**Selected text:**
It seems as soon as we hit puberty, society starts a clock on how much time we have left to find a spouse, buy a house, and have 2.5 kids. So in our very early 20s, we are condition to date with the intention of looking for a husband or wife. But once we approach our early to mid-30s and are still single, with no boo to settle down with in sight, we’re pressured by family members and society that it’s time to hit the panic button. It’s in the stage of panic that I start to worry about folks.
When people hit the panic button, they tend to relax their dating standards and preferences a bit too much. Now I’m all here for folks reevaluating their preferences to weed out unrealistic expectations. However, trying to make things work with someone who clearly isn’t a match for you for the sake of “Happily Ever After,” is a recipe for disaster. The only thing I take away from a mismatched relationship, is that two people are so in love with the idea of love that they will settle for an imitation version of it. It’s like when you’ve been craving Chipotle all day, but you spot the crowded parking lot and long line, so you go to Moe’s instead. Because you didn’t want to wait and have patience, you settled for something that looks like what wanted, but isn’t the real thing at all. (By the way I’m not knocking Moe’s, but I mean Chipotle is Chipotle lol).
I wish I could tell you ten easy steps to finding your perfect mate, but I’ve found that easy and dating are words that don’t really mix. For most people, trying to find Prince Charming, means they will have to kiss a lot of frogs. And that’s OKAY!
Suggestions going forward.

**What you should do:** According to the text on dating and settling, what do people tend to do with their dating standards and preferences when they hit the panic button? Please answer in one sentence.

**Exercise data:**

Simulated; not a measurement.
{"formula": "Ca2BiGaO6", "space_group": "P2_1/c", "property": "point defect", "of": {"defect": "Si on Ga's site"}, "method": {"name": "HSE06 supercell at one k-point, with the atoms held where r²SCAN left them after a search in PBEsol, and corrected for its size", "program": "VASP 6.6.1, with our DFT code for the band gap and the permittivities, and pydefect 0.10.1 for the correction"}, "notes": ["Charges from +1 to −1 were calculated, in a supercell of 80 atoms whose images lie 11.0 Å apart. There, at one mean-value k-point, away from Γ, VASP relaxed ten defect structures with PBEsol, and then, with r²SCAN, the best at each charge that the defect held. A relaxation stops, often at its first step in the second functional, once it is predicted to gain under 4 meV more in the first or 8 meV in the second, and that gain is counted. One that runs out of steps may have up to 50 meV left. The size correction (after Kumagai and Oba) uses a static permittivity of 17 to 24 by axis.", "Only the nearest neighbours are listed, so longer bonds may be left out.", "A shallow level's depth isn't the hybrid's own, since the model takes its mass and permittivity from the study in r²SCAN. In such a compound of Bi, HSE06's gap may be too wide as well as too narrow, and the levels' depths err with it.", "The remaining notes are on the crystal's structure and ground state.", "The gap in r²SCAN is typically 20 to 30% too narrow, by our tests."], "caution": "Some of these results are doubtful; see the notes after them.", "structure": {"cell": {"a": 5.487, "b": 5.65, "c": 9.539, "beta": 124.71}, "sites": [["Ca", "4e", 0.2663, 0.0554, 0.7512], ["Bi", "2a", 0, 0, 0], ["Ga", "2d", 0.5, 0, 0.5], ["O", "4e", 0.1553, 0.0369, 0.2575], ["O", "4e", 0.2585, 0.6955, 0.0529], ["O", "4e", 0.3626, 0.2083, 0.0536]], "relaxed_in": "r²SCAN", "starting_structure": "a calculated one from the Alexandria database"}, "values": {"host_band_gap_eV": 2.75, "stable_charges": [1, 0], "further_charges_may_be_stable": true, "transition_levels": [{"charges": "+1/0", "above_valence_band_eV": 2.72, "below_conduction_band_eV": 0.02, "kind": "shallow donor"}]}, "ground_state": {"method": "r²SCAN", "program": "our DFT code", "energy_above_hull_meV_per_atom": 8, "magnetic_order": "none"}, "notes_on_the_results": {"notes": ["VASP then ran HSE06 on two of the defect's structures and on the perfect cell, with the atoms held. Those are the states that were stable in r²SCAN or might become so, and the hybrid hasn't tested any other charge. The valence-band top is the perfect cell's highest level, moved by r²SCAN's step from its k-point to the true top, and the gap of 2.7 eV is HSE06's by our DFT code. These values leave out spin–orbit coupling, which widens the ground state's gap by 0.02 eV.", "As the Fermi level rises through the gap, the defect's charge goes from +1 to 0. (+1/0) is shallow: no deeper state of its electron was found, and a hydrogen-like model with a calculated band mass of 0.62 free-electron masses binds it by roughly 0.023 eV. No negative state was found to be stable in the gap.", "Counting from the valence-band top, the study from r²SCAN's energies, in the same gap, has (+1/0) shallow, about 0.023 eV from the conduction-band bottom by a hydrogen-like model.", "At a charge of +1, it has 6 O at 1.83 Å, where Ga had 6 O at 2.00 Å.", "In HSE06 some of the charge is in a band at a charge of 0, so that state is left out.", "At a charge of −1 the extra electrons spread widely from each of the search's usual starting structures that settled in PBEsol, whose conduction band lies too low. So four distorted starting structures were relaxed again at a k-point where that band lies 0.27 eV higher. None gave a settled structure with those electrons localised in the gap. A DX centre isn't ruled out.", "These further numbers aren't settled. A state at a charge of 0 isn't counted, since some of the charge is in a band. If it is counted, then by HSE06's own states, at +1 and 0, (+1/0) lies 0.15 eV inside the conduction band. The energy of so spread an electron depends on the cell. At its one k-point, the perfect crystal's lowest empty level lies 0.45 eV above the conduction-band bottom, and the electron gains up to 0.13 eV by exchange with itself."], "on_the_method": {"known_error": "Twenty donors' levels were 0.13 eV from measured ones on average, but the eight deeper than 0.1 eV were 0.3 off and the worst 1.2."}}, "run_times": {"this_property": ["Our DFT code, r²SCAN single point (20 atoms, 36 k-points): 17 s on 4 vCPUs (Intel Xeon).", "Our DFT code, HSE06 single point with band energies (20 atoms, 40 k-points, bands at 3 k-points): 2.1 min on 16 vCPUs (Intel Xeon).", "Our DFT code, r²SCAN single point with band energies (20 atoms, 72 k-points, bands at 4 k-points): 31 s on 4 vCPUs (Intel Xeon).", "Our DFT code, r²SCAN DFPT Γ-point phonons, permittivity and Born charges with their ground state (20 atoms, 75 k-points, further k-points of its own for the field's response): 2.8 min on 16 vCPUs (Intel Xeon).", "pydefect, finite-size charge corrections, 10 runs: 2 s each on 4 vCPUs (AMD EPYC), summing to 20 s.", "Its runs, timed or not, include those on the perfect crystal, and the semilocal search for the defect's structures."]}}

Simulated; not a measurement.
{"formula": "C10H6N4O4S2", "space_group": "P2_1/c", "property": "relaxed structure and formation energy", "method": {"name": "r²SCAN+rVV10", "program": "dft", "known_error": "On molecular and organic crystals with hydrogen in our tests, none with a Hubbard U, it put 14 formation energies 0.1 eV per atom below their measured enthalpies, and made volumes 5% too small, on average. Its competing phases and elements may have used any of our builds. Put on one zero, their energies agreed within 0.13 meV per atom in nine of ten, but about one magnetic run in fifty ended in another state."}, "notes": ["The hull is built from a list of measured and predicted phases of these elements, in the same method. Most of those were relaxed by a learned potential and then loosely by DFT, which in a few left the potential's cell as it was.", "The formation energy leaves out zero-point energy, which matters with so much hydrogen.", "The cohesive energy is relative to free atoms, and not to free molecules.", "An organic compound can lie far above the hull and still keep, since its bonds change only over high barriers.", "The groups are judged by their atoms' distances, and leave out bonds to metals.", "A label such as C1 counts that element's sites, in the structure's order.", "The formation energy is relative to graphite, H₂ molecules, O₂ molecules, N₂ molecules and orthorhombic S₈.", "Our list of phases has no other structure of this formula, so none was compared."], "caution": "Some of these results are doubtful; see the notes after them.", "structure": {"cell": {"a": 5.117, "b": 6.039, "c": 18.602, "beta": 105.33}, "sites": [["C", "4e", 0.04, 0.1553, 0.3602], ["C", "4e", 0.0476, 0.7372, 0.0794], ["C", "4e", 0.0748, 0.0372, 0.673], ["C", "4e", 0.2738, 0.1366, 0.6453], ["C", "4e", 0.3533, 0.0428, 0.5862], ["H", "4e", 0.0145, 0.1094, 0.7192], ["H", "4e", 0.1937, 0.2418, 0.3408], ["H", "4e", 0.5081, 0.12, 0.5645], ["O", "4e", 0.3075, 0.0712, 0.2261], ["O", "4e", 0.4126, 0.5847, 0.3432], ["N", "4e", 0.2405, 0.6426, 0.0533], ["N", "4e", 0.3977, 0.1606, 0.1783], ["S", "4e", 0.1155, 0.0235, 0.9627]], "relaxed_in": "r²SCAN+rVV10", "before_relaxation": {"source": "a measured one from the Crystallography Open Database", "space_group": "P2_1/c", "cell": {"a": 5.261, "b": 6.044, "c": 19.276, "beta": 102.98}, "sites": [["C", "4e", 0.0355, 0.1634, 0.3615], ["C", "4e", 0.0485, 0.7418, 0.0788], ["C", "4e", 0.0802, 0.0239, 0.6719], ["C", "4e", 0.2747, 0.1227, 0.6447], ["C", "4e", 0.3489, 0.0362, 0.5858], ["H", "4e", 0.0298, 0.0821, 0.7114], ["H", "4e", 0.1661, 0.2363, 0.345], ["H", "4e", 0.4802, 0.1061, 0.5688], ["O", "4e", 0.3137, 0.0896, 0.2255], ["O", "4e", 0.4116, 0.6042, 0.342], ["N", "4e", 0.2365, 0.646, 0.0526], ["N", "4e", 0.3992, 0.1766, 0.1783], ["S", "4e", 0.1125, 0.0215, 0.9628]]}}, "values": {"formation_energy_eV_per_atom": -0.011, "energy_above_hull_meV_per_atom": 475, "cohesive_energy_eV_per_atom": 4.93, "band_gap_eV": 1.44, "gap_is_direct": true, "least_direct_gap_eV": 1.44, "density_g_per_cm3": 1.86, "volume_Å3_per_atom": 10.66, "magnetic_order": "none", "covalent_groups_of_non_metals_per_formula_unit": {"C10H6N4O4S2": 1}, "dimensions_of_bonding": 0, "is_polar": false, "nearest_neighbours_Å": {"C–H": 1.08, "O–N": 1.23, "C–N": 1.33, "C–C": 1.37, "C–S": 1.75}, "neighbours": {"C1 and C3": "1 H at 1.08 Å and 2 C at 1.37 to 1.40 Å (C–C–C 118°)", "C2": "1 N at 1.34 Å, 1 C at 1.40 Å (N–C–C 124°) and 1 S at 1.75 Å", "C4": "2 C at 1.39 Å and 1 N at 1.44 Å", "C5": "1 H at 1.08 Å, 1 N at 1.33 Å and 1 C at 1.39 Å (N–C–C 122°)", "H1, H2 and H3": "1 C at 1.08 Å", "O1 and O2": "1 N at 1.23 Å", "N1": "2 C at 1.33 and 1.34 Å (118° apart)", "N2": "2 O at 1.23 Å (123° apart) and 1 C at 1.44 Å", "S": "1 C at 1.75 Å and 1 S at 2.07 Å (C–S–S 97°)"}, "lowest_mixture_of_other_formulas": [{"formula": "C3H3O3N3", "space_group": "C2/c", "share_of_atoms": 0.308, "formation_energy_eV_per_atom": -0.711, "structure_is_from": "the Materials Project"}, {"formula": "C", "share_of_atoms": 0.308}, {"formula": "(NH4)2SO4", "space_group": "Pna2_1", "share_of_atoms": 0.288, "formation_energy_eV_per_atom": -0.92, "structure_is_from": "the Materials Project"}, {"formula": "S", "share_of_atoms": 0.058}, {"formula": "N2", "space_group": "P4_2/mnm", "share_of_atoms": 0.038, "formation_energy_eV_per_atom": -0.047, "structure_is_from": "the Materials Project"}], "energy_above_that_mixture_meV_per_atom": 475}, "measured": ["Measured at an unlisted temperature: a = 5.261 Å, b = 6.044 Å, c = 19.276 Å and β = 102.98° (Brito et al., Acta Crystallographica E, 2007; COD 2214822). The relaxed volume is 7.2% smaller. In the measured cell, the relaxed fractional coordinates put every atom but H within 0.12 Å of its measured place, and every H within 0.25 Å. A measured place of H is often rough, above all where it was found with X-rays, which hardly see H and put it too near the atom that it is bonded to."], "notes_on_the_results": {"notes": ["DFT reaches this structure both by itself and after a learned potential has taken the relaxation's first steps. No distortion of lower symmetry was looked for, except any that an order of spins or orbitals brings, so the crystal may be unstable against one.", "Its volume ends 7% smaller than in the measured structure from which it began. The calculation leaves out thermal and zero-point expansion.", "The strongest bonds, judged by their lengths, form separate C₁₀H₆O₄N₄S₂ groups, and the shortest contact between those is H–O at 2.35 Å. Between atoms other than H it is C–O at 3.03 Å.", "No moments survive from a start with parallel spins.", "The band gap is direct, at the zone-boundary point k = (0.5, 0, 0). Here k is in the reciprocal axes of the conventional cell.", "In our tests on crystals of molecules, so narrow a gap in r²SCAN+rVV10 was typically 25 to 40% narrower than HSE06's, which may itself be too narrow."]}, "run_times": {"relaxation_and_ground_state": ["The learned potential PET-MAD, first guess at the structure, which DFT may not use (52 atoms): 23 s on 4 vCPUs (Intel Xeon).", "r²SCAN+rVV10 single point, 2 runs (52 atoms, 16 k-points, spin-polarised): 11 to 16 s each on 16 vCPUs.", "r²SCAN+rVV10 relaxation, 5 runs (52 atoms): from 7 s (18 k-points, 2 steps) to 21 s (16 k-points, 13 steps) on 16 vCPUs, summing to 68 s.", "r²SCAN+rVV10 single point with band energies, 2 runs (52 atoms, 18 k-points): 10 s (bands at 36 k-points) and 12 s (bands at 5 k-points) on 16 vCPUs.", "Together these used 33 vCPU-minutes."]}}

**Reply:** They tend to relax them a bit too much.